We have heard a number of warnings about the impact of council house sales on the buy-to-let market. As the noble Baroness, Lady Hollis of Heigham, made clear, 40% of council-home sales have gone to buy to let. I hope that the Minister will be exceedingly careful about this. There are opportunities on other amendments to talk further about that.

There are two other things that the Minister needs to bear very carefully in mind. The first is that councils should not end up paying tithes to central government for high-value empty properties that are not empty—in other words, notional taxation. The second is that councils should not have to pay tithes to central government for properties which may be high value but which are needed for rent.

We shall look at that issue at greater detail on Amendment 66E, but the point is that we need a very clear definition of what the Government think a high-value property is. I had assumed, until quite recently, that high value was a market value in absolute terms, but I understand that government thinking, in terms of writing the regulations, is that there will be a definition of high-value for one-bedroom properties, for two-bedroom properties, for three bedrooms and for four bedrooms and more.
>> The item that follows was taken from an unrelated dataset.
First-principles data

Calculations on bond scission in a free B(AsH<sub>3</sub>) molecule yielding B and AsH<sub>3</sub> with r2SCAN-D4//ωB97X-D3(BJ) (remark: not checked against measurements) yield a BDE(0 K) of 0.48 eV.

We have to understand exactly what the Government’s exact thinking is on the definition of high value.

I remind the Minister of a point I made when we had our Question for Short Debate a little while ago. I feel very strongly about the need to protect the rights of larger families to rent larger council homes. By their very nature, larger properties tend to be higher-value properties. I hope that we will not end up in a position in which houses with larger bedrooms, needed by larger families, are sold off into owner-occupation when there is demand for them. Larger homes—and homes in other categories which have to be considered—will have to be protected as rentable stock.

So there are a number of questions for the Minister. I agree with the noble Lord, Lord Porter, about the need not to sell off council homes—again, we are into Amendment 66E at this point—because I think that local authorities ought to have the right to decide whether a property should be sold off. Most properties, surely, are not surplus to a council’s requirement. The prospect of high-value council homes, which may be essential in a local area, being sold off, with the result that a potential tenant who needs to rent that property will be denied the opportunity to do so, I regard as a scandalous potential outcome of this Bill.